I used to be very judgmental towards others and myself. I had high expectations of how things should be and look. Outer appearance was very important for me and therefor in my search for a perfect man I always judged on the outer first. I was looking for a complete match of the outer and inner. To do with looks, education, job, money and even cars! An impossible picture to reach, yet all I was looking for.
It took me many years to let go off all my accumulated layers and high expectations. First I had to strip down all those layers within myself in order to discover who I really am. I was being projected on with many beliefs of man who basically saw me as a sexy blondie. I always questioned why nobody really looked beyond that and the answer was that I did not have looked beyond that to discover my true being and the treasures I carried within. While having changed that picture of myself over the past years it has changed how man look at me nowadays. It changed from a sexy lust object to being respected as a woman who carries beauty inside and around her.
From here I felt more stable and ready to attract someone who could meet my needs. And that were not my personal ego needs but a deeper longing from my soul to connect with another soul.
Nowadays I can tell you that I have met this person who came into my life. It took us some years to come together as a couple because simply we were both not ready for it. There were layers of our own ego we had to let go, transform and heal first in order to connect.
It was last summer I felt the calling in my heart, a small voice who said yes, it was a jump, a risk and trust into the unknown because this feeling what I felt was something different than before, it was unknown and new. But during the moment we connected for the first time I felt this was right, this is meant to be and this is something way deeper than I thought it was. I felt as if the whole universe was cheering us, applauding us and I felt supported by invisible beings and a connection of many lifetimes came together.
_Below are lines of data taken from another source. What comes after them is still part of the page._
# Estimates from a network trained on simulations for real and hypothetical materials (not calculations)

Calculations on the point defect Mg$_\text{Cu}$ in GaInCu$_{2}$S$_{4}$ (I$\bar{4}$) with ML-DFT-HSE06 (remark: further charges may be stable) yield a donor level (+1/0) above E$_{v}$ of 1.6 eV.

Neural-network predictions for materials that may not exist.

- HfSnMo5Pd4Pt3 in Pm: ML-DFT-r2SCAN formation energy per atom -0.34 eV/atom
- Cu6Bi3Sb3S8O4 in P2_1/m: ML-r²SCAN+rVV10 formation energy per atom -0.59 eV/atom
- Y13W7IrPt6Sn (100) surface in P1: ML-DFT-r2SCAN surface energy γ 1.41 J/m²
- Sc3Cr2SeO5 in Imma: ML-DFT-r2SCAN ρ(300 K) 63 μΩ cm
- Sr2MgBiSb3Br6O6 in Ccc2: ML-r²SCAN and r²SCAN+rVV10 static k value 19.9
- GeSc2S4 in R3m: ML-r²SCAN+rVV10 shear modulus G 22.1 GPa
- CaSn11Zn in C2/m, paired Sn-on-Zn and Zn-on-Sn antisites, charge: 0: ML-DFT-r2SCAN site-exchange energy for two neighboring atoms 0.34 eV
- GaPO3Se (112) surface in P1, from the bulk band edges: ML-DFT-HSE06 valence band maximum below the vacuum level 8.21 eV
- Mg3Ge4Rh2S11 in P-3m1: ML-DFT-r2SCAN hole effective mass m_p* 1.81 m_0
- Sr4InIrO8 (010) surface in Cmmm, from the bulk band edges: ML-DFT-r2SCAN valence band maximum below the vacuum level 3.09 eV
- AlCr2GaN4 in Cm: ML-DFT-r2SCAN m_e* 1.46 m_0
- Pnma GeSe(001) with a P6_3/mmc Cr2AlC(0001) overlayer, lattice match 2: ML-r²SCAN+rVV10 with HSE06 band edges (remark: this method failed a lab check) n-type Schottky barrier height 0.73 eV
- La3SbP2 (001) surface in Immm: ML-r²SCAN+rVV10 surface energy γ 0.76 J/m²
- Ti39InSb9Rh3 in P4/mmm: ML-revTPSS estimated band gap 0.00 eV
- Hf in P6_3/mmc, platinum dissolved at low concentration: ML-DFT-r2SCAN impurity solution energy relative to its pure element -0.97 eV
- La5Y11Al3Sb3O36 in Pmm2: ML-DFT-r2SCAN m_e* 0.77 m_0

Surrogate-model predictions (not first-principles results):

With ML-r²SCAN with HSE06 band edges, we obtain for a Mg-site vacancy in CaMgO2 (calcium magnesium oxide) in Cmcm, #63 (in the growth limit that most favours this defect) (remark: further charges may be stable) a formation energy at the VBM for charge state +2 of 2.52 eV.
A fitted model's guesses for possibly hypothetical materials

film of Li(110) on B-type pentoxide-structured Nb2O5(100); ML-r2SCAN+rVV10 (remark: this method failed a lab check); work of separation 2.42 J/m²
ScCu4Ag2Se6 in P-3m1, #164; ML-r²SCAN; phonon-limited resistivity at 300 K 69 μΩ cm
Mg8Be7Ga2Se18 in P-3; ML-r2SCAN+rVV10; predicted band gap 1.93 eV
amorphous Si0.6Ca0.4O1.6 on GaN; ML-r2SCAN with hybrid band edges (remark: a learned potential made the glass; this method failed a lab check); electron barrier 3.10 eV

intermetallic TiSrMo (C2/m) / ML-DFT (r2SCAN) / cohesive energy E$_{c}$: 3.9 eV/atom
CaCu$_{4}$B (calcium copper boride) (P6/mmm) / ML-DFT (r2SCAN) / cohesive energy E$_{c}$: 4.1 eV/atom
La$_{4}$Bi$_{2}$O$_{5}$F$_{5}$ (P$\bar{4}$3m) / ML-DFT (r2SCAN) / cohesive energy E$_{c}$: 5.9 eV/atom
Sr$_{4}$Sc$_{3}$S$_{8}$ (strontium scandium sulfide) (I4/mmm) / ML-DFT (r2SCAN) / cohesive energy E$_{c}$: 5.1 eV/atom
Y$_{3}$NiZn$_{3}$Si$_{2}$ (yttrium nickel zinc silicide) (P$\bar{6}$2m) / ML-DFT (r2SCAN) / cohesive energy E$_{c}$: 4.1 eV/atom
Ca3C16ICl (R3m) / ML-r2SCAN+rVV10 / cohesive energy E$_{c}$: 6.8 eV/atom
Ni$_{3}$IrS (nickel iridium sulfide) (Cmcm) / ML-DFT (r2SCAN) / cohesive energy E$_{c}$: 4.9 eV/atom
C$_{14}$H$_{12}$F$_{3}$PO$_{4}$ (P$\bar{1}$) / ML-r2SCAN+rVV10 / cohesive energy E$_{c}$: 5.0 eV/atom
Ag2(SO4)3 (C2/c) / ML-DFT (r2SCAN) / cohesive energy E$_{c}$: 3.8 eV/atom
Zn$_{2}$Ni$_{3}$PN$_{3}$ (R3m) / ML-DFT (r2SCAN) / cohesive energy E$_{c}$: 4.0 eV/atom
MnTi$_{2}$O$_{6}$ (manganese titanium oxide) (C2/m) / ML-DFT (r2SCAN) / cohesive energy E$_{c}$: 6.2 eV/atom
Ba$_{2}$Sr$_{4}$Al$_{12}$Te$_{21}$O$_{3}$ (P$\bar{4}$2m) / ML-r2SCAN+rVV10 / cohesive energy E$_{c}$: 4.1 eV/atom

| Crystal | Space group | Case | Functional | Remark | Result |
|---|---|---|---|---|---|
| AuIn2 (111) contact to monolayer BiOBr | - | - | ML-r2SCAN+rVV10 with HSE06 band edges | this method failed a lab check | electron barrier height -0.41 eV |
| Cd2Ge7O16 | P42/m, No. 84 | V_O defect | ML-r2SCAN with HSE06 band edges | further charges may be stable | (+/0) level relative to the valence band maximum 2.95 eV |
| BeSeTeZn | R3m, No. 160 | Zn_Te defect | ML-r2SCAN with HSE06 band edges | further charges may be stable | (+/0) level relative to the valence band maximum 0.92 eV |
| PtSe | P-3m1 | - | ML-r2SCAN+D4 | - | bulk modulus K 60 GPa |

Formula  Symmetry  Case  Theory  Remark  Result
VN(100) contact to PtS2 monolayer  -  -  ML-r2SCAN+rVV10  -  unrelaxed work of separation 0.9 J/m²
monoclinic Cu2SiSe3(010)/cubic ZnSe(110) stack  -  -  ML-r2SCAN+rVV10  this method failed a lab check  work of separation 1.0 J/m²
Sb2TeS2  Pnma  -  ML-GW (G0W0@HSE06)  -  predicted band gap 0.9 eV
Cs2CN2(20-1) surface  C2/m, monoclinic  -  ML-r2SCAN  -  surface energy 0.2 J/m²
YRh2/AlGaN2(000-1) Schottky contact  -  -  ML-r2SCAN  -  interface energy 1.1 J/m²
Bi3Se4  P63/m  -  ML-r2SCAN  -  mean linear thermal expansion at 300 K 19 ppm/K
NaSrCl3  R3c  -  ML-r2SCAN  -  electronic permittivity 2.5
thallium in hexagonal close-packed cobalt at 550 K  -  -  ML-r2SCAN  -  free energy of segregation to grain boundaries -0.8 eV
amorphous Lu89Y11 oxide  -  -  ML-r2SCAN+rVV10  a learned potential made the glass  Young's modulus 118 GPa
AlY2La(001) surface  Pmmn, orthorhombic  -  ML-RPBE  -  adsorption energy of CO by RPBE -2.3 eV
InRe3As5N  P4mm, tetragonal  -  ML-r2SCAN+rVV10  -  bulk modulus 155 GPa
amorphous Sn36In33Ga31 oxide  -  -  ML-r2SCAN+rVV10  a learned potential made the glass  formation energy -1.8 eV/atom
Sr2CoCuNi2Pt  P4/mmm  (110) surface  ML-r2SCAN  -  adsorption energy of CO by r2SCAN -2.2 eV
NpPaMnS6  C2/c, monoclinic  -  ML-r2SCAN+U  -  hole mass 2.4 m_e
Be5Te4Se  Cmmm, orthorhombic  -  ML-r2SCAN+rVV10  -  hole mass 0.4 m_e
ErRbO2  R-3m, rhombohedral  point defect O_i  ML-HSE06  further charges may be stable; 4f levels left out  transition level above valence band (+1/0) 0.7 eV
Sb solute in Au at 550 K  -  -  ML-r2SCAN  -  free energy of segregation to grain boundaries -0.4 eV
Ca12Mg4Si3Sn4Ge  R3m, rhombohedral  -  ML-r2SCAN  -  hole mass 0.9 m_e
I-42d AgInS2(101) on F-43m InAs(110)  -  -  ML-r2SCAN+rVV10  this method failed a lab check  work of separation 0.7 J/m²
InCsF4  Cmcm, orthorhombic  -  ML-r2SCAN  -  hole mass 5 m_e
MoIn/amorphous ZrO2 interface  -  -  ML-r2SCAN  a learned potential made the glass; this method failed a lab check  effective work function 4.0 eV
Cr2Cs6O7(201) surface  C2, monoclinic  -  ML-r2SCAN+rVV10  -  ionization potential 1.5 eV
Tm4Ba3O9  R3, rhombohedral  Tm vacancy hopping, ion charge: 3, path: the easiest  ML-r2SCAN on a learned potential's paths  -  migration barrier 2.7 eV
BaSrHfFeCN2H(101) surface  P4/nmm, tetragonal  -  ML-r2SCAN  -  work function 2.4 eV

It has show me that it is possible, to find the ideal. And not in a sense of the ideal person in the way I thought, longed and wished for. But the ideal on the level of the soul. That two beings are coming together for a purpose, to support each other, help each other to grow and heal. It has been an tremendous deep healing journey for me since that moment onward. We have seen the deepest ugliest parts of each other and at the same time we connect to the most wonderful radiant qualities we see in each other and ourselves. It feels like a true celebration and creation of the universe. It feels we are together for a reason and purpose which is yet so unknown for us. But we trust and know we are on the right path which is unfolding and will bring us to the next step at the ripe time.